Dad died on August 12th at age 91. That was my birthday. I wondered how difficult it would be to write an article so soon after his death, but what I learned last week needs to be shared. It’s a story about what dads struggle to tell us.
Mothers tend to take the nurturing roles and dads typically are forced to play certain roles that are not as much fun. They are the disciplinarians, the stern role models, and often do not let us know how much they truly care. At least that’s the way it seemed with dad until this week.
Part of what drives those roles with the men that grew up in dad’s era as they had to work extra hard because life was not easy. I believe that people who grew up through the Great Depression and WW II are some of the bests. They sacrificed so much. They were creative. Their efforts improved the lives of future generations.

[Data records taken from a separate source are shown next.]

N 3.439 1.008 8.542
N 0.341 1.788 8.549
N 8.731 2.534 8.535
N 5.644 3.271 8.548
N 10.967 4.83 8.543
N 7.848 5.588 8.504
N 1.692 7.111 8.531
N 10.066 7.902 8.524
N 6.966 8.65 8.523
N 3.879 9.391 8.542
N 9.158 10.954 8.531
N 6.517 0.23 8.552
N 2.556 4.054 8.563
N 4.762 6.321 8.564
N 0.777 10.174 8.592
Ga 1.678 0.53 9.129
Ga 9.182 4.336 9.122
Ga -0.077 6.632 9.134
Ga 8.293 7.369 9.117
Ga 5.208 8.112 9.148
Ga 2.133 8.874 9.145
Ga 10.449 9.683 9.148
Ga 10.054 1.263 9.156
Ga 6.968 2.011 9.175
Ga 3.878 2.788 9.203
Ga 0.807 3.561 9.218
Ga 6.102 5.047 9.163
Ga 2.989 5.831 9.208
Ga 7.396 10.426 9.166
Ga 4.297 11.178 9.154
N 8.302 7.396 11.042
N 1.667 0.525 11.113
N 10.04 1.274 11.111
N 9.186 4.382 11.056
N 6.109 5.019 11.13
N -0.071 6.687 11.07
N 5.196 8.096 11.106
N 7.376 10.423 11.145
N 4.247 11.14 11.103
N 6.975 1.996 11.156
N 3.869 2.787 11.174
N 0.809 3.574 11.234
N 2.967 5.861 11.173
N 2.111 8.903 11.17
N 10.429 9.749 11.199
Ga 0.767 10.201 11.387
Ga 6.444 0.2 11.714
Ga 8.756 2.604 11.675
Ga 10.949 4.913 11.652
Ga 7.848 5.641 11.733
Ga 4.768 6.292 11.721
Ga 10.046 7.908 11.72
Ga 6.967 8.615 11.709
Ga 3.434 0.99 11.807
Ga 0.316 1.769 11.784
Ga 5.645 3.242 11.768
Ga 1.651 7.127 11.842
Ga 3.9 9.35 11.762
Ga 9.066 11.039 11.809
Ga 2.588 4.092 11.925
H 0.306 1.501 13.337
H 3.457 0.986 13.386
N 9.016 2.947 13.53
N 6.108 0.043 13.566
N 10.84 5.243 13.609
N 4.98 6.151 13.624
N 9.979 7.856 13.625
N 6.97 8.299 13.608
N 8.105 5.771 13.657
N 2.96 4.289 13.81
N 1.369 7.345 13.774
N 3.995 8.774 13.828
N 9.049 -0.037 13.894
N 5.598 3.144 13.891
H 0.045 4.59 14.011
H 6.572 3.422 14.072
Si 9.192 4.57 14.093
Si 8.393 7.425 14.165
Si 5.482 7.646 14.229
H 4.264 9.701 14.198
Si -0.234 6.899 14.291
H 0.448 2.693 14.377
Si 4.564 4.676 14.368
H 9.341 10.895 14.389
H 1.719 1.054 14.488
Si 5.72 1.371 14.641
Si 6.986 11.149 14.611
Si 8.902 1.692 14.668
Si 2.417 8.34 14.699
N 0.608 3.33 15.159
N 7.349 1.363 15.291
Si 2.213 3.893 15.284
N 1.728 0.614 15.409
Si 1.121 10.292 15.381
N 10.86 10.488 15.691
N 10.183 1.751 15.844
N 3.404 2.697 15.841
N 9.258 4.258 15.75
N 4.76 0.436 15.941
N 5.721 7.646 15.93
N 8.496 7.85 15.873
N 6.642 10.164 15.939
N -0.363 6.8 16.035
N 4.708 4.831 16.096
Si 10.672 3.392 16.182
Si -0.099 0.666 16.262
Si 3.182 1.132 16.334
N 2.845 7.963 16.331
H 9.089 5.023 16.393
N 1.969 5.236 16.405
Si 7.077 8.577 16.468
Si 9.824 7.57 16.929
Si 4.568 3.341 16.993
Si 4.454 7.886 16.993
Si 5.356 10.839 16.971
H 6.487 2.089 17.117
N 1.426 10.083 17.095
Si 3.458 5.388 17.233
Si 0.517 5.732 17.173
Si -0.262 10.144 17.385
N -0.369 4.171 17.613
N 4.326 9.548 17.582
N 5.719 2.357 17.736
H 6.848 6.019 17.843
Si 2.613 9.127 17.761
N 2.582 1.327 17.906
N -0.133 0.281 17.971
N 10.355 8.883 17.981
N 9.429 6.403 18.103
N 6.893 0.114 18.207
N 3.501 3.975 18.193
N 4.133 6.648 18.162
N 7.117 8.753 18.176
H 2.18 0.541 18.394
N 0.643 6.72 18.613
H 8.726 2.114 18.724
Si 7.954 5.959 18.811
Si 2.697 2.703 18.942
Si 7.404 10.343 18.918
N 9.673 2.176 19.086
Si 10.083 3.858 19.056
Si 5.915 1.258 19.187
N 8.38 4.393 19.348
Si 10.382 0.666 19.43
Si 10.599 6.48 19.396
N 2.168 8.794 19.432
N 9.018 10.649 19.511
Si 10.134 9.264 19.688
Si 6.534 8.101 19.753
Si 4.319 6.236 19.884
N 4.996 -0.115 19.966
N 1.342 2.991 19.979
Si 1.635 7.216 19.998
N 3.884 2.24 20.071
N 10.961 4.938 20.078
N 5.459 4.859 20.18
N 2.6 5.813 20.304
N 7.527 6.829 20.26
N 9.925 7.736 20.341
N 4.929 7.895 20.316
N 6.672 9.729 20.346
N 6.439 2.439 20.394
N 2.167 0.288 20.512
Si 7.141 4.011 20.458
Si 1.153 4.614 20.636
N -0.001 9.866 20.624
Si 1.747 10.031 20.651
Si 3.802 0.702 20.812
Si 4.925 3.326 20.769
Si 4.809 9.705 20.847
N 11.01 0.916 21.132
Si 1.153 1.567 21.07
H -0.361 10.694 21.12
Si 8.718 7.338 21.494
H 0.189 8.199 21.545
N 0.727 7.334 21.587
N 3.163 9.86 21.727
Si 7.289 10.072 21.947
N 8.384 0.265 22.146
N 7.372 4.287 22.188
N 0.788 4.801 22.335
N 8.235 8.721 22.332
N 4.515 3.618 22.409
N 9.565 5.995 22.369
N 5.556 10.136 22.432
H 7.578 0.808 22.481
N 4.098 0.931 22.48
Si 9.813 1.243 22.516
N 1.685 2.276 22.548
N 10.127 3.013 22.521
H 5.492 6.105 22.554
Si -0.149 6.209 22.672
Si 8.976 4.374 22.85
Si 5.787 4.712 22.945
Si 4.075 10.824 22.989
Si 3.435 2.392 23.061
Si 0.385 3.328 23.054
H 1.932 8.634 23.742
H 10.169 9.393 23.691
H 7.949 7.289 23.844
H 4.998 7.912 23.8

A reaction's end (Ga75H22N145Si50, charge +2), relaxed in r2SCAN:
292
Lattice="11.4786 0 0 -0.4415 11.4701 0 -0.2932 -0.2245 23.9293" pbc="T T T"
H 7.196 10.325 0.029
N 10.164 1.224 0.447
N 0.041 6.623 0.546
N 9.194 4.397 0.691
N 1.685 0.431 0.849
N 6.991 1.968 0.797
N 3.845 2.706 0.848
N 0.768 3.557 0.843
N 6.134 4.977 0.764
N 2.165 8.858 0.835
N 10.536 9.633 0.784
N 4.306 11.086 0.79
N 3.059 5.776 0.865
N 8.303 7.353 0.924
N 5.262 8.077 0.894
N 7.41 10.406 1.013
Ga 8.736 2.499 1.249
Ga 10.133 7.838 1.342
Ga 9.226 10.97 1.309
Ga 0.401 1.675 1.365
Ga 5.694 3.174 1.414
Ga 10.957 4.872 1.419
Ga 4.754 6.261 1.411
Ga 1.788 7.03 1.367
Ga 0.837 10.181 1.384
Ga 6.528 0.281 1.456
Ga 3.371 0.897 1.461
Ga 2.587 4.085 1.462
Ga 7.848 5.559 1.455
Ga 3.915 9.334 1.496
Ga 6.995 8.614 1.554
N 0.343 1.755 3.34
N 8.78 2.523 3.27
N 10.956 4.846 3.339
N 10.091 7.857 3.31
N 9.204 10.95 3.293
N 6.52 0.216 3.407
N 3.462 0.963 3.412
N 5.644 3.278 3.373
N 2.561 4.018 3.408
N 7.862 5.562 3.379
N 4.804 6.33 3.386
N 1.684 7.102 3.355
N 3.898 9.376 3.417
N 0.801 10.134 3.364
N 6.988 8.624 3.461
Ga 1.667 0.465 3.975
Ga 10.071 1.254 3.972
Ga 6.998 2.016 3.959
Ga 3.892 2.754 4.022
Ga 0.792 3.528 3.985
Ga 9.197 4.285 3.977
Ga 6.09 5.047 4.02
Ga 3.016 5.821 3.978
Ga -0.063 6.616 4.004
Ga 8.333 7.346 4.008
Ga 2.109 8.875 4.014
Ga 10.513 9.66 3.96
Ga 7.437 10.439 3.994
Ga 4.332 11.171 4.047
Ga 5.217 8.095 4.055
N 10.058 1.257 5.939
N 6.978 2.023 5.939
N 0.787 3.548 5.945
N 9.187 4.309 5.938
N 10.498 9.673 5.933
N 1.663 0.487 5.96
N 3.884 2.78 5.979
N 6.088 5.065 5.971
N 3.003 5.834 5.954
N -0.087 6.608 5.958
N 8.309 7.366 5.959
N 5.204 8.119 5.997
N 2.109 8.902 5.974
N 7.419 10.438 5.953
N 4.322 11.186 5.994
Ga 6.534 0.243 6.585
Ga 3.432 1.001 6.586
Ga 0.342 1.773 6.577
Ga 8.734 2.528 6.575
Ga 5.649 3.283 6.599
Ga 2.553 4.053 6.588
Ga 10.952 4.819 6.578
Ga 7.851 5.579 6.569
Ga 4.761 6.329 6.606
Ga 1.688 7.109 6.575
Ga 10.07 7.893 6.567
Ga 6.977 8.652 6.572
Ga 3.878 9.402 6.593
Ga 0.781 10.178 6.584
Ga 9.177 10.949 6.569
N 3.431 1.022 8.546
N 8.722 2.545 8.536
N 10.954 4.836 8.542
N 7.829 5.599 8.525
N 1.685 7.125 8.535
N 10.061 7.918 8.525
N 6.959 8.665 8.534
N 3.871 9.406 8.548
N 9.155 10.963 8.534
N 6.51 0.248 8.558
N 0.334 1.793 8.551
N 5.635 3.3 8.572
N 2.544 4.061 8.561
N 4.751 6.338 8.575
N 0.773 10.187 8.595
Ga 1.672 0.54 9.149
Ga 9.169 4.342 9.126
Ga -0.089 6.638 9.12
Ga 8.292 7.383 9.116
Ga 10.046 1.274 9.162
Ga 6.961 2.031 9.181
Ga 3.867 2.799 9.211
Ga 0.794 3.563 9.218
Ga 6.081 5.076 9.2
Ga 2.977 5.835 9.194
Ga 5.198 8.131 9.151
Ga 2.124 8.892 9.154
Ga 10.45 9.7 9.16
Ga 7.393 10.446 9.168
Ga 4.288 11.195 9.159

Something that stands out is how much they naturally stayed involved in helping others. So many of the organizations that were started during their lifetime required hard work, dedication, involvement, and volunteering. They never seemed to be “too busy”.
Dad participated in many ways and did not expect any recognition. He just helped where he could. A great example of his beliefs was given during his funeral at the Sacred Heart Catholic Church when Reverend Leo Kosch made sure the back doors of the church were left open, so the outside West doors were visible. A bright light shined through the windows dad had installed. The window installation was not easy. Dad didn’t want anyone to know he had installed the windows until after he died because he did not do it for the recognition.

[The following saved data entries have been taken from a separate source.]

Relaxed structures from a DFT study of As on Si's site at the single Shockley stacking fault (3,1) on (0001) in SiC (P63mc); 4H polytype

They can include metastable forms, forms that only their symmetry keeps from distorting, and reference structures, such as a clean host or a free molecule. Many lattices were held, and may come from another functional. Learned potentials proposed many of the starting structures, and made any amorphous part.

A periodic cell with the fault and a point defect at one site (1 As, 144 C and 143 Si atoms, charge +1), relaxed in r2SCAN:
288
Lattice="9.2277 -5.3276 0 0 10.6552 0 -1.538 -0.8879 30.2142" pbc="T T T"
Si 4.615 -2.664 0.006
Si 7.691 -2.664 0.006
Si 0.001 0 0.006
Si 3.077 0 0.006
Si 6.153 0 0.006
Si 1.539 2.664 0.006
Si 4.615 2.664 0.006
Si 7.691 2.664 0.006
Si 0.001 5.327 0.006
Si 3.077 5.328 0.006
Si 6.153 5.328 0.006
Si 1.539 7.991 0.006
C 4.615 -2.664 1.896
C 7.691 -2.664 1.896
C 0.001 0 1.896
C 3.077 0 1.896
C 6.153 0 1.896
C 1.539 2.664 1.896
C 4.615 2.664 1.895
C 7.691 2.664 1.896
C 0.001 5.328 1.896
C 3.077 5.328 1.896
C 6.153 5.328 1.896
C 1.539 7.991 1.896
Si 7.691 -4.44 2.521
Si 3.077 -1.776 2.521
Si 6.153 -1.776 2.521
Si 1.539 0.888 2.521
Si 4.615 0.888 2.52
Si 7.691 0.888 2.521
Si 0.001 3.552 2.521
Si 3.077 3.552 2.52
Si 6.153 3.552 2.521
Si 1.539 6.215 2.521
Si 4.615 6.215 2.521
Si 0.001 8.879 2.521
C 7.69 -4.44 4.406
C 3.077 -1.776 4.406
C 6.153 -1.776 4.406
C 1.539 0.888 4.406
C 4.615 0.888 4.406
C 7.691 0.888 4.406
C 0.001 3.552 4.406
C 3.077 3.552 4.406
C 6.152 3.552 4.406
C 1.539 6.216 4.406
C 4.615 6.216 4.406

No one remained a stranger around dad. A great example was a gentleman I met at dad’s funeral. “Bill” explained he came to Lincoln in the ‘70s from his farm for dinner one night and was all alone. Dad saw his 25-county license plate, which is “back home” in Butler County. That was all dad needed. They talked like old friends and developed a friendship through the years.
A turning point for mom and dad was when they were sitting at dinner at a packed lounge in Lincoln one night and a couple was standing at the door waiting for a table. Of course, dad offered them a place to sit. That couple became great friends that taught them how to polka dance. Dad’s random act of kindness started a hobby that took mom and dad to hundreds of dances for over 40 years after that; most of them polka dances. They had dance friends in almost all of the surrounding communities.
Dad outlived many of his friends and commented a few months ago there were not many left to attend his funeral. The reality is he touched lots of lives. There were so many that sent cards, called, attended the funeral, and have reached out. Thank you!
I thought I knew dad well, but it wasn’t until helping mom sort through the things dad cherished did a hidden message come resonating back at me that answered personal questions. I always wondered if I stacked up to dad’s expectations. Was I good enough? Did dad appreciate my efforts? Then I found dad’s 3” thick binder that contained the history of John Henry's Plumbing, Heating, and Air.
That binder was something dad had held hundreds of times as he put it together. Dad documented every business achievement, articles since 2001, advertisements, and newspaper clippings there had been since John Henry's Plumbing, Heating, and Air began 20 years ago next month. Dad knew I would find it and understand his message that may have been difficult to say out loud. Those are the messages we get from beyond. Yes dad, I now understand. I also know the challenge will always be there to continue to get better and I will never let you down.
Since this article is supposed to be about heating and air conditioning this week, please consider doing what dad did for years in preparation for the weather Nebraska gives us. That was of course letting John Henry's Plumbing, Heating, and Air provide service maintenance twice a year on his heat pump and furnace.
All things come to pass. Dad struggled with his health these last three years and has found peace. I can envision him listening to polkas in heaven and talking to his many friends as he looks for more!